== Task objective ==
Instruction for the entries that follow: retype exactly the lines from the line with "(Ca, O)-codoped rock-salt" to the line with "Within GGA-PBEsol, rock", both included, and omit all others.
** Records supplied follows **
Computed values

Ca/Si co-substituted AlN in the layered hexagonal phase, kept flat, with cation-site fractions of 8.33% and 8.33%, respectively (in-plane lattice fixed to that of wurtzite (0001) at -2% biaxial strain, one Al₄₀Ca₄Si₄N₄₈ special quasirandom structure) was studied in GGA-PBEsol (remark: not checked against measurements), where its a equals 3.086 Å and its c-axis length equals 4.620 Å.

(Ca, O)-codoped rock-salt AlN with 4.17% of the cations replaced by Ca and 4.17% of the anions by O (fully relaxed, single Al₄₆Ca₂N₄₆O₂ SQS) was studied in GGA-PBEsol (remark: not checked against measurements), where its a equals 4.083 Å.

Within GGA-PBEsol, rock salt-type AlN:Cr (16.7% of cations) (fully relaxed, single Al₄₀Cr₈N₄₈ SQS) (remark: not checked against measurements; an electronic state is unsure) is found to have an a of 4.063 Å.

SrTiO₃ (perovskite, 8 f.u. cell, 4 Ba in place of Sr) (one quasi-random cell, (001) film at 0% biaxial strain, space group Cc, pseudocubic axes a ≤ b) was studied in r²SCAN+rVV10 (remark: not checked against measurements; for one orientation of the dopants), where its lattice constant a equals 3.950 Å, its b lattice parameter equals 3.950 Å, its cell length c equals 3.952 Å, its volume per f.u. equals 61.67 Å^3, its average inter-octahedral bond angle at the shared anions equals 174.0 ° and its max(abs(α − 90°), abs(β − 90°), abs(γ − 90°)) equals 0.1 °.

Within GGA-PBEsol, CrB-type scandium monosilicide in Cmcm (with b the longest axis and c the shortest) is found to have a lattice constant a of 3.947 Å, a b-axis lattice constant of 9.822 Å and a unit cell dimension c of 3.639 Å. Experimentally, it has a = 3.988, b = 9.882, c = 3.659 Å (powder, experimental cell quoted from ICSD 42946, on the paper's own axes).

w-AlN:Y with Y at 50% of cation sites (fully relaxed, single Al₂₄Y₂₄N₄₈ SQS) was studied in HSE06 (remark: not checked against measurements), where its a equals 3.514 Å and its c-axis length equals 5.137 Å.

Within r²SCAN, silicon nitride (Si₃N₄) in P6₃/m (in the beta-Si₃N₄ crystal structure) is found to have a lattice constant a of 7.603 Å and a unit cell dimension c of 2.904 Å.

PrScO₃ perovskite (space group 62 (Pnma), zero applied stress, pseudo-cubic basis with c ≥ b ≥ a) was studied in GGA-PBEsol, where its lattice constant a equals 4.000 Å, its b lattice parameter equals 4.016 Å, its cell length c equals 4.016 Å and its volume per f.u. equals 64.48 Å^3.

Within GGA-PBEsol, O-deficient orthorhombic Pca2_1 Hf₀.₅Zr₀.₅O₂ with uncompensated vacancies on 1.56% of the O sites ((111) film, 0% epitaxial strain, one Hf₁₆Zr₁₆O₆₃ SQS supercell) (remark: not checked against measurements) is found to have an a of 5.240 Å, a unit-cell parameter b of 5.037 Å and a c-axis length of 5.048 Å.

Within r²SCAN+rVV10, anatase TiO2 ((112) film at 0% biaxial strain, space group I41/amd, the ideal anatase cell's axes a ≤ b) (remark: not checked against measurements) is found to have a lattice constant a of 3.775 Å, a b lattice parameter of 3.775 Å, a cell length c of 9.529 Å and a volume per f.u. of 33.94 Å^3.

Pca2_1 Hf₀.₅Zr₀.₅O₂:(Y,Gd) with 6.25% Y and 6.25% Gd on the cation sublattice and 3.12% charge-compensating V_O on the O sublattice (fully relaxed, single Hf₁₄Zr₁₄Y₂Gd₂O₆₂ SQS) was studied in r²SCAN+rVV10 (remark: not checked against measurements), where its a equals 5.264 Å, its unit-cell parameter b equals 5.082 Å and its c-axis length equals 5.131 Å.

vacancy-compensated Mg-doped Pca2₁ ZrO₂, Mg on 6.25% of cation sites and vacancies on 3.12% of O sites ((111) film, 0% epitaxial strain, one Zr₃₀Mg₂O₆₂ SQS supercell) was studied in r²SCAN (remark: not checked against measurements), where its a equals 5.250 Å, its unit-cell parameter b equals 5.057 Å and its c-axis length equals 5.115 Å.

Mg-doped layered hexagonal ZnO (33.3% of cation sites, layers held flat) (in-plane lattice fixed to that of wurtzite (0001) at +2% biaxial strain, one Zn₃₂Mg₁₆O₄₈ special quasirandom structure) was studied in LDA (remark: not checked against measurements), where its a equals 3.269 Å and its c-axis length equals 4.519 Å.

rutile-phase TiO₂ containing 1 Nd and 1 Ta in place of Ti atoms per 8 formula units (lowest-energy configuration found, relaxed to zero stress, space group P1, parent rutile axes with a ≤ b) was studied in GGA-PBEsol (remark: not checked against measurements; functionals give different forms of the rutile cell), where its lattice constant a equals 4.876 Å, its b lattice parameter equals 4.893 Å, its cell length c equals 3.042 Å, its volume per f.u. equals 35.99 Å^3 and its max(abs(α − 90°), abs(β − 90°), abs(γ − 90°)) equals 7.2 °.

Within RPBE, Ti₃B₄ in Immm is found to have a lattice constant a of 3.0571 Å, a b-axis lattice constant of 3.2846 Å and a unit cell dimension c of 13.8294 Å. In the lab, it shows a = 3.259, b = 13.73, c = 3.032 Å (powder X-ray diffraction, on the paper's own axes).

Within GGA-PBEsol, magnesium- and silicon-codoped wurtzite AlN, with 8.33% and 8.33% of cation sites occupied, respectively (fully relaxed, single Al₄₀Mg₄Si₄N₄₈ SQS) (remark: not checked against measurements) is found to have an a of 3.119 Å and a c-axis length of 4.993 Å.

Within HSE06, wurtzite GaN with Mg on 4.17% of the cation sites and O on 4.17% of the anion sites (stress-free, one quasi-random Ga46Mg2N46O2 cell) (remark: not checked against measurements) is found to have an a of 3.191 Å and a c-axis length of 5.180 Å.

rock salt Ga0.75Sc0.25N with compensating vacancies on 2.08% of the cation sites and compensating vacancies on 2.08% of the N sites (fully relaxed, single Ga₃₅Sc₁₂N₄₇ SQS) was studied in LDA, where its a equals 4.261 Å.

MnP-type rhodium silicide was studied in GGA-PBEsol, where its lattice constant a equals 5.5383 Å, its b-axis lattice constant equals 3.0615 Å and its unit cell dimension c equals 6.3683 Å. As measured, it has a = 5.552, b = 3.064, c = 6.374 Å (single crystal, single-crystal X-ray diffraction, on the paper's own axes).

Within r²SCAN+rVV10, Gd-doped layered hexagonal GaN (8.33% of cation sites, layers held flat) (in-plane lattice fixed to that of wurtzite (0001) at +2% biaxial strain, one Ga₄₄Gd₄N₄₈ special quasirandom structure) (remark: not checked against measurements) is found to have an a of 3.300 Å and a c-axis length of 4.906 Å.

zinc blende GaN with Y on 41.7% of the cation sites (stress-free, one quasi-random Ga28Y20N48 cell) was studied in r²SCAN+rVV10 (remark: not checked against measurements), where its a equals 4.798 Å.

Within r²SCAN+rVV10, Li/In co-doped rocksalt ZnO with 4.17% Li and 4.17% In on the cation sites (fully relaxed, single Zn₄₄Li₂In₂O₄₈ SQS) (remark: not checked against measurements) is found to have an a of 4.267 Å.

w-GaN:In with In at 16.7% of cation sites ((0001) film, -1% epitaxial strain, one Ga₄₀In₈N₄₈ SQS supercell) was studied in GGA-PBEsol (remark: not checked against measurements), where its a equals 3.208 Å and its c-axis length equals 5.300 Å.

zinc blende Al0.75Sc0.25N with Hf on 18.8% of the cation sites and compensating vacancies on 6.25% of the cation sites (stress-free, one quasi-random Al24Sc12Hf9N48 cell) was studied in r²SCAN+rVV10 (remark: not checked against measurements), where its a equals 4.599 Å.

Within RPBE, B19 MoRh in Pmma (remark: the lattice has imaginary phonons at 295 K in one or more functionals) is found to have a lattice constant a of 4.4507 Å, a b-axis lattice constant of 2.7666 Å and a unit cell dimension c of 4.8601 Å.

zinc blende Al0.67Sc0.33N with Si on 18.8% of the cation sites and compensating vacancies on 6.25% of the cation sites (stress-free, one quasi-random Al20Sc16Si9N48 cell) was studied in r²SCAN+rVV10 (remark: not checked against measurements), where its a equals 4.491 Å.

layered hexagonal ZnO (layers constrained to be planar) with 50% of all cations replaced by Mg, exclusively in alternate basal planes (fully relaxed Zn₂₄Mg₂₄O₄₈ supercell) was studied in LDA (remark: not checked against measurements), where its a equals 3.430 Å and its c-axis length equals 4.224 Å.

Within r²SCAN, Ca₂InN in Cmcm (setting with a shortest and b longest) is found to have a lattice constant a of 3.487 Å, a b-axis lattice constant of 20.312 Å and a unit cell dimension c of 4.965 Å. As measured, it has a = 3.532, b = 20.204, c = 4.969 Å (X-ray diffraction, on the paper's own axes).

polar orthorhombic (Pca2_1) HfO₂, Y on 6.25% of cation sites, compensating O vacancies on 1.56% of O sites, uncompensated O vacancies on 1.56% of O sites (fully relaxed, single Hf₃₀Y₂O₆₂ SQS) was studied in r²SCAN+rVV10 (remark: not checked against measurements), where its a equals 5.241 Å, its unit-cell parameter b equals 5.029 Å and its c-axis length equals 5.066 Å.

Ru₂Si in Pnma was studied in r²SCAN, where its lattice constant a equals 5.2649 Å, its b-axis lattice constant equals 4.0054 Å and its unit cell dimension c equals 7.3918 Å.

zinc-blende-type AlN alloyed with Ca and Hf at cation fractions of 8.33% and 8.33%, respectively (fully relaxed, single Al₄₀Ca₄Hf₄N₄₈ SQS) was studied in r²SCAN+rVV10 (remark: not checked against measurements), where its a equals 4.480 Å.

Within r²SCAN+rVV10, Ca-doped layered hexagonal ZnO (4.17% of cation sites, layers held flat) (fully relaxed, single Zn₄₆Ca₂O₄₈ SQS) (remark: not checked against measurements) is found to have an a of 3.433 Å and a c-axis length of 4.458 Å.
** End of Records supplied **
== Task response ==
(Ca, O)-codoped rock-salt AlN with 4.17% of the cations replaced by Ca and 4.17% of the anions by O (fully relaxed, single Al₄₆Ca₂N₄₆O₂ SQS) was studied in GGA-PBEsol (remark: not checked against measurements), where its a equals 4.083 Å.

Within GGA-PBEsol, rock salt-type AlN:Cr (16.7% of cations) (fully relaxed, single Al₄₀Cr₈N₄₈ SQS) (remark: not checked against measurements; an electronic state is unsure) is found to have an a of 4.063 Å.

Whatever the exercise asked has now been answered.